Last Modified: 03 Feb 2007 08:14 GMT
The  conflict between Islamic separatists and the government has killed over 120,000 people [AFP]
Muslim separatists in the southern Philippines have denied that they are holding government officials captive.
 
Earlier on Saturday, military sources said that the separatists were holding Manila's military chief, the head of the government's truce panel, a colonel and an undetermined number of soldiers hostage.
But, the Moro National Liberation Front later said they merely asked them to stay overnight.
 
Habier Malik, the rebel commander, told a local television station that he had extended an "invitation" to the officials to stay longer to discuss problems with a 1996 peace deal.

"I just asked them to accept an invitation to continue our talks overnight. We have many things to talk about...We have to resolve them," Malik said.

 

Military sources had earlier said the MNLF was refusing to let Brigadier-General Ben Dolorfino, the commander of military forces in the capital or Ramon Santos, the head of the government's truce panel, leave their camp until its jailed founder was released.

Local media reported that more than 20 senior military, defence and government officials were being held at the MNLF's camp near Panamao town on Jolo island, 950 km south of Manila but senior military sources, who declined to be identified, would only confirm three hostages.

Dolorfino, a Muslim convert who had flown to Jolo for talks with the MNLF, told reporters by text message that he was safe.

"Sorry I can't comment. Just wait for the policymakers to speak," he said.
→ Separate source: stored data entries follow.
PBEsol predicts that AuAg (space group P4/nmm, tetragonal) (lattice fixed to that of AgIn) has a mean distance d_avg of the 12 nearest atoms from the Au site of 3.034 Å.
r²SCAN gives Au3Ti2 (space group C2/m, monoclinic) a mean distance d_avg of the 12 nearest atoms from the Au site of 2.884 Å.
PBEsol gives AlAu3 (space group Imm2, orthorhombic) (remark: doubtful) a mean distance d_avg of the 12 nearest atoms from the Au site of 2.896 Å.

Computed values

| compound | space group | system | method | remark | result | experiment |
|---|---|---|---|---|---|---|
| rock-salt NdSb | - | - | r²SCAN+rVV10 | 4f moments left out | magnetization M 0.00 μB/atom | saturation moment per atom 1.405 μB (single crystal, in a saturating field, 1.8 K, high-field magnetization) |
| tetragonal Sn2Ru3NiMg2 | P-4m2 | - | r²SCAN | - | enthalpy of formation -0.18 eV/atom | - |
| monoclinic Au2HgS2 | P2_1 | - | r²SCAN | - | magnetization M 0.00 μB/atom | - |
| BaLa2ZnS5 | I4/mcm | - | PBE | - | mass per unit volume 4.83 g/cm³; ΔE vs. competing phases 4 meV atom⁻¹; cohesive energy (E_coh) 4.87 eV/atom | - |
| monoclinic SnThNa2Se4 | P2/m | - | r²SCAN+rVV10 | - | mass per unit volume 5.47 g/cm³; ΔE vs. competing phases 32 meV atom⁻¹; cohesive energy (E_coh) 4.27 eV/atom | - |
| tetragonal Mn2Li4As3 | I4/mmm | - | PBE | - | mass per unit volume 3.77 g/cm³; ΔE vs. competing phases 82 meV atom⁻¹; cohesive energy (E_coh) 3.04 eV/atom; density of states at the Fermi level 0.33 per eV per atom | - |
| BiAuOI2 | Cmme | - | r²SCAN+rVV10 | - | magnetization M 0.00 μB/atom | - |
| tetragonal Os5Ta3 | P4/mmm | - | PBE | - | mass per unit volume 19.72 g/cm³; cohesive energy (E_coh) 8.40 eV/atom; density of states at the Fermi level 1.15 per eV per atom | - |
| Sr2Ta2W2O13 | I4/mmm | - | r²SCAN | - | enthalpy of formation -2.87 eV/atom | - |
| monoclinic OsPTe | P2_1/c | - | HSE06 | - | calculated smallest direct gap 2.36 eV | - |
| monoclinic BaAl2O7B2 | C2 | - | r²SCAN | - | magnetization M 0.00 μB/atom | - |
| orthorhombic Cr2Mn2LiO8 | Imm2 | - | r²SCAN | - | atomic volume 10.4 Å³ per atom | - |
| rhombohedral FeBiKSbO6 | R3 | - | r²SCAN | - | enthalpy of formation -1.58 eV/atom | - |
| monoclinic V2CuO6 | Pm | element: Cu | r²SCAN+U | - | electric field gradient V_zz at the Cu site 21.70 10²¹ V/m²; asymmetry parameter of the electric field gradient at the copper site 0.02; quadrupolar coupling constant C_Q of copper-63 115.43 MHz; zero-field ⁶³Cu NQR line frequency 57.72 MHz | - |
| Fe6CuInH2 | Fm-3m | - | r²SCAN | - | mass per unit volume 8.09 g/cm³; ΔE vs. competing phases 115 meV atom⁻¹; cohesive energy (E_coh) 3.79 eV/atom; density of states at the Fermi level 0.45 per eV per atom | - |
| monoclinic Na2CS3 | C2/c | - | r²SCAN | - | magnetization M 0.00 μB/atom | - |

A military spokesman declined to comment.

 

The governor of Sulu, an archipelago that includes Jolo, said a local MNLF commander, Habier Malik, had refused to allow Dolorfino, Santos and 11 others to leave on Friday until their leader, Nur Misuari, was released from detention in Manila.

   

Misuari was jailed in 2002 for rebellion after the breakdown of a peace deal the MNLF signed with the government in 1996.

   

The Philippines is a largely Catholic country but has a sizeable Muslim minority in the south, where a decades-old conflict between Islamic separatists and government troops has killed over 120,000 people.

   

Dolorfino, former deputy commander of the Philippines's southern forces, is the highest-ranked Muslim in the armed forces.